In his eyes, supporters of Saddam or of the Islamic State are essentially “the same thing”, and the residents of Al-Awja, guilty of being born in the same place as the deposed dictator, are seen as both.

However, residents of Al-Awja say that accusations of supporting ISIS have been weaponised against them to justify the spoliation of their land by the PMF, which developed into significant security, political, and economic forces in Iraq following the territorial defeat of ISIS.

"After the end of the war, many areas under the control of the PMF were initially off-limits to residents, before a gradual return was eventually allowed. Cases like Al-Awja, where access is completely blocked and there is no prospect of return, are very rare," Mélisande Genat, a doctoral student at Stanford University and an expert on Iraq, told the BIC.

"In nearby Albu Ajil, for example, villagers were allowed to return home as early as 2015 even though some members of that tribe participated in the Speicher massacre. The 'special treatment' meted out to Al-Awja suggests that there are other reasons why the PMF are blocking access to this particular place,” she added.

For the residents and their representatives, there are two obvious reasons: vengeance and profit.

“For the PMF, it is a form of revenge against Saddam and the village is of course highly symbolic,” Marwan Al-Jabbari, spokesman for the Salah ad-Din Tribal Council, told the BIC.

“There are also economic stakes: the village is located along the Tigris River, which is fertile land that they can cultivate and use to set up fish farms. It is also a strategic area, located in the heart of the province of Salah ad-Din, at the intersection of important roads that lead to the north of the country,” he said. "I had a meeting with Mustafa Al-Kadhimi when he was still Prime Minister and he assured me that he would take care of this issue, but even he could not find a solution.”

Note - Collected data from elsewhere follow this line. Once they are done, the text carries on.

Formula & Space group & Case & Theory & Remark & Result \\
\hline
Cu(111)/1L-PtS2 junction & - & - & ML-r2SCAN+rVV10 & - & unrelaxed work of separation 1.34 J/m² \\
cubic LaZn(110)/tetragonal TiGa3(101) interface, fit 4 & - & - & ML-r2SCAN+rVV10 & this method failed a lab check & work of separation 2.59 J/m² \\
Mg1 Mo2 Ti4 & I4/mmm, tetragonal & - & ML-r²SCAN & - & shear modulus 45.7 GPa \\
a-Bi0.43S0.22Se0.19Te0.16 & - & - & ML-r2SCAN with HSE06's shift & a learned potential made the glass; this method failed a lab check & predicted Tauc gap 1.18 eV \\
amorphous Te67Ta24La9 oxynitride with 39% N & - & - & ML-r²SCAN & a learned potential made the glass & formation energy -1.43 eV/atom \\
Ca1 Ga3(001) slab & C2/m, monoclinic & - & an ML model of the study of adsorption in HSE06+D4 (starting from r2SCAN's structures) & - & adsorption energy of H by HSE06+D4 -0.25 eV \\
B1 P2 Rb3(110) slab & C2/c, monoclinic & from the bulk band edges & ML-r2SCAN+rVV10 & - & ionization potential 3.00 eV \\
C18H14N4OS & P21 & - & ML-r²SCAN & - & mean linear thermal expansion at 300 K 21.4 ppm/K \\
Ba2 Ir1 Nb1 O6 & R-3m, rhombohedral & - & ML-r²SCAN & - & electronic permittivity 6.37 \\
ordered AgIn0.5Ga0.5O2 & P-3m1, trigonal & - & ML-HSE & - & predicted band gap 1.74 eV \\
Cu5 Gd7 Ni7 Pd4 & Cmcm, orthorhombic & - & ML-r²SCAN & - & bulk modulus 111 GPa \\
interface of La0.5Y0.5Al0.75Sc0.25O3 with AgTaO3 grown on Na0.5Ag0.5Ta0.5Nb0.5O3(001) & - & - & an ML model of a dielectric-dependent hybrid + SOC & this method failed a lab check & electron barrier from the first layer into the second -2.81 eV \\
ordered MgSn0.5Ge0.5As0.0625P1.9375(1-10) slab & P1, triclinic & - & ML-r²SCAN & - & surface energy 0.81 J/m2 \\
Pb16H14CdN2O6 & C2/c & - & ML-r2SCAN+rVV10 & - & hole mass 1.41 m_e \\
Fe0.67Mg0.33 metallic glass (ρ = 2.484 g/cm³) & - & - & ML-r2SCAN+rVV10 & a learned potential made the glass & formation energy 0.30 eV/atom \\
WIr3/CdZnTe2(001) interface & - & - & ML-r²SCAN & - & interface energy 1.57 J/m² \\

Al-Awja residents have experienced the last twenty years as a demotion that is all the more staggering given that Saddam, during his time in power, used to surround himself with people close to him, notably drawing from among the members of his tribe to populate the ranks of his security services.

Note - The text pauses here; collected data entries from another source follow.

{"formula": "tetragonal Cl6Na2Ti", "sg": "P42/mnm", "xc": "ML-r2SCAN0", "static relative permittivity": 7.2}
{"formula": "rhombohedral CdHf2O6Sr", "sg": "R3c", "xc": "ML-r²SCAN", "static relative permittivity": 32.9}
{"formula": "orthorhombic Ge4Pt2S9Th", "sg": "Iba2", "xc": "ML-r2SCAN and r2SCAN+rVV10", "static relative permittivity": 16.9}
{"formula": "monoclinic BiPbS3Tl", "sg": "P21/m", "xc": "ML-r2SCAN and r2SCAN+rVV10", "static relative permittivity": 75}
{"formula": "La4SbO4I", "sg": "P2/m", "xc": "ML-r²SCAN", "static relative permittivity": 21.8}
{"formula": "monoclinic O12ScY7", "sg": "C2/c", "xc": "ML-r²SCAN", "static relative permittivity": 13.4}
{"formula": "triclinic CoFe4In3O12", "sg": "P-1", "xc": "ML-r2SCAN+U and HSE06", "static relative permittivity": 19.3}
{"formula": "Ba6Hf2BiTeOs2O18", "sg": "P-1", "xc": "ML-PBEsol+U", "static relative permittivity": 41.8}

Hassan Nada Al-Hussein was himself a Lieutenant-General. The leader of the Albu Nasir admits that several members of his tribe (which numbers of tens of thousands) had joined the Islamic State. But holding the whole community responsible for the misdeeds of some individuals is akin to collective punishment and political vengeance, he told the BIC from the house he now rents in the suburbs of Erbil, in the Kurdish region of Iraq. In his living room, a dozen men from the village sat on sofas sipping tea.

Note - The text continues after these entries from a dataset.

| compound | space group | system | method | remark | result |
|---|---|---|---|---|---|
| Ti<sub>3</sub>PdPb<sub>2</sub>O<sub>4</sub>F<sub>16</sub> | P-1, #2 | - | ML-r²SCAN+rVV10 | - | bulk modulus 37 GPa |
| Nb(110)/single-layer HfSe<sub>2</sub> junction | - | - | ML-r²SCAN+rVV10 | - | unrelaxed work of separation 1.8 J/m² |
| Zr(0001)/ZnAl<sub>2</sub>O<sub>4</sub>(001) (spinel structure) | - | - | ML-r²SCAN+rVV10 | this method failed a lab check | work of separation 2.0 J/m² |
| crystalline ReW/amorphous HfO<sub>2</sub> stack, interfacial oxygen 7 nm⁻² | - | - | ML-r2SCAN | a learned potential made the glass; this method failed a lab check | effective work function 4.8 eV |
| β-AlGa<sub>0.5</sub>In<sub>0.5</sub>O<sub>3</sub>/β-Ga<sub>1.75</sub>In<sub>0.25</sub>O<sub>3</sub> heterojunction grown on β-Ga<sub>2</sub>O<sub>3</sub>(010) | - | - | an ML model of a dielectric-dependent hybrid with spin–orbit coupling | this method failed a lab check | hole barrier from the first layer into the second 0.0 eV |
| NbP(001) on RbHoS<sub>2</sub>(0001) | - | - | ML-r²SCAN+rVV10 with HSE06 band edges | this method failed a lab check; 4f levels left out | electron barrier 3.0 eV |
| Lu<sub>2</sub>O<sub>2</sub>(O<sub>2</sub>) | C2/m, #12 | - | ML-r²SCANh | - | static dielectric constant 11 |
| CaY<sub>4</sub>Pt<sub>5</sub> | P4/mmm, #123 | - | ML-r2SCAN | - | estimated band gap 0.0 eV |
| MnGa2MoO6 | C2/c | - | ML-r²SCAN+U | without LO-TO splitting | highest zone-center phonon frequency 765 cm⁻¹ |
| C<sub>7</sub>H<sub>16</sub>F<sub>3</sub>PO<sub>3</sub>S | P-1, #2 | - | ML-r²SCAN+rVV10 | - | estimated band gap 5.5 eV |
| film of YIn<sub>3</sub> on Ge(001) | - | - | ML-r²SCAN with HSE06 band edges | this method failed a lab check | electron barrier 0.3 eV |
| Cu2Ni2O5 | P2/c | - | ML-r²SCAN+U | - | hole mass 2.9 m_e |
| SnTaS<sub>4</sub> | C2/m, #12 | (10-1) surface plane | ML-PBEsol | - | surface energy 0.2 J/m² |
| Ca<sub>2</sub>CoNi<sub>2</sub> | Immm, #71 | - | ML-r2SCAN | - | plasma frequency 3.5 eV |
| Rh(Hg) alloy at 550 K | - | - | ML-r2SCAN | - | free energy of segregation to grain boundaries -0.7 eV |
| Sr2Pd3PtSi4 | P-4m2 | - | ML-r2SCAN | - | bulk modulus 108 GPa |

Some of them showed the BIC satellite images that they say is proof that their land had been confiscated for profit. Indeed, a visual analysis of satellite imagery freely available online shows a radical transformation of the topography of Al-Awja and its surroundings over the years.

From 2016 – when the village had already been completely emptied of its population – one can clearly see the first artificial pools appear, steadily multiplying until the most recent imagery from 2020, which shows a patchwork of several dozen pools that residents say are being used by the PMF for aquaculture.

"These lands had been passed from father to son for the past 300 years," the tribal leader said. "This is our heritage, our history. What an unbearable loss.”